Playoffs in October: Why Vikings-Cowboys is an elimination game

1. If you love the NFL playoffs, this game is like starting them in mid-October. Call it what you will, the Desperation Bowl, the Panic-Button Bowl, but the Cowboys and Vikings are in survival mode and virtually playing for their season Sunday in the Metrodome. Dallas and Minnesota were two of the most popular preseason picks to represent the NFC in the Super Bowl, but somebody's coming out of this game with a 1-4 record and greatly diminished hopes of playing meaningful games in January.

How diminished? Glad you asked. Since the NFL went to a 12-team playoff format for the 1990 season, 240 teams have made the playoffs in those 20 seasons. Just 11 of the 240 were at least three games below .500 after their first five games of the season or later. That's 4.6 percent, or less than a 1 in 20 chance. That's the mountain the loser will be facing.

"I think every game after this is elimination,'' Dallas outside linebacker DeMarcus Ware said this week. "If you lose this game, the next game is even worse. How do you feel if you're coming out of this game 1-4? [A] 2-3 [record] sounds better and that's what you want. You want to get those numbers on the front end.''

And for the record, neither the Cowboys nor Vikings have ever climbed out of a 1-4 hole to make the playoffs, with Dallas entering the league in 1960 and Minnesota starting play in 1961. The five teams that have started 1-4 and made the playoffs since 1990 all won their division: the 1992 Chargers, 1993 Oilers, 2002 Titans, 2002 Jets and 2004 Packers.

PETER KING: Week 6 game-by-game predictions

2. A lot can change in the span of 272 days. It's probably getting hazier in memory by the minute in Dallas or Minnesota, but when kickoff rolls around, it'll be exactly nine months since these teams met in the NFC divisional playoffs, in the very same stadium. And who doesn't like a playoff rematch?

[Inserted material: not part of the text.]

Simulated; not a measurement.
{"formula": "Mn3O5F", "space_group": "Pmn2_1", "property": "a calculation that gave no result", "of": {"calculation": "magnetocrystalline anisotropy", "settings": {"functional": "r2SCAN", "self-consistent": false}}, "method": {"name": "magnetocrystalline anisotropy, for the crystal as relaxed in r²SCAN+U (U = 1.7 eV on Mn)", "program": "dft"}, "notes": ["The remaining notes are on the crystal's structure and ground state.", "r²SCAN+U can choose the wrong magnetic order, or give one to a crystal that really has none."], "caution": "The crystal's structure or ground state is in some doubt; see the notes after the results.", "structure": {"cell": {"a": 2.961, "b": 4.46, "c": 13.407}, "sites": [["Mn", "2a", 0, 0.22, 0], ["Mn", "2a", 0, 0.2209, 0.3199], ["Mn", "2a", 0, 0.2762, 0.6597], ["O", "2a", 0, 0.5358, 0.2253], ["O", "2a", 0, 0.5769, 0.5587], ["O", "2a", 0, 0.9206, 0.0957], ["O", "2a", 0, 0.9551, 0.4307], ["O", "2a", 0, 0.9679, 0.7611], ["F", "2a", 0, 0.5446, 0.8937]], "relaxed_in": "r²SCAN+U (U = 1.7 eV on Mn)", "starting_structure": "a calculated one from the Alexandria database"}, "ground_state": {"method": "r²SCAN+U", "program": "dft", "energy_above_hull_meV_per_atom": 37, "magnetic_order": "ferromagnetic"}, "notes_on_the_results": {"notes": ["The anisotropy is not settled, since the spins' response to spin–orbit coupling comes out unstable. An unstable response may be the method's fault, or the calculated collinear order may be no minimum.", "The remaining notes are on the crystal's structure and ground state.", "The crystal comes out as a metal with its U, which suits insulators: a U favours moments, and an order of charges or orbitals that would open a gap can be missed."]}, "run_times": {"this_calculation": ["r²SCAN single point with force-theorem magnetic anisotropy, stopped by an error, 3 runs (18 atoms, 294 k-points, spin-polarised): 1.8 to 3.0 min each on 16 vCPUs, summing to 7.2 min."]}}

The Vikings pummeled the Cowboys 34-3 last Jan. 17, registering the second-largest rout in the franchise's 45-game playoff history. The 31-point loss also was the second-worst in Dallas playoff history (58 games). For Brett Favre and the 2009 Vikings, that game was as good as it got. Favre threw for 234 yards and four touchdowns against Dallas, three of them to his favorite target, receiver Sidney Rice.

Who knows, but that might wind up being the final big victory of Favre's 20-year NFL career. The next week the Vikings lost 31-28 in overtime at New Orleans in the NFC Championship Game, with Favre playing the goat with his ill-timed interception late in regulation. His highlights have certainly been few in 2010.

There was even some bad blood between the teams toward the end of their playoff game, when some Cowboys players, notably linebacker Keith Brooking, thought the Vikings were classless and guilty of running up the score with a tack-on touchdown pass to tight end Visanthe Shiancoe at the two-minute mark. Brooking even made a point of expressing his views to the Minnesota sideline.

Since that game, which doubled as the first and only playoff win so far for Vikings head coach Brad Childress, the teams are a combined 2-7, and not much has gone right for either one of them. Dallas is stubbing its toe big time in the attempt to become the first team to ever play a Super Bowl on its own home field, and Minnesota's Super-Bowl-or-bust season so far has seen far more melodrama than magic.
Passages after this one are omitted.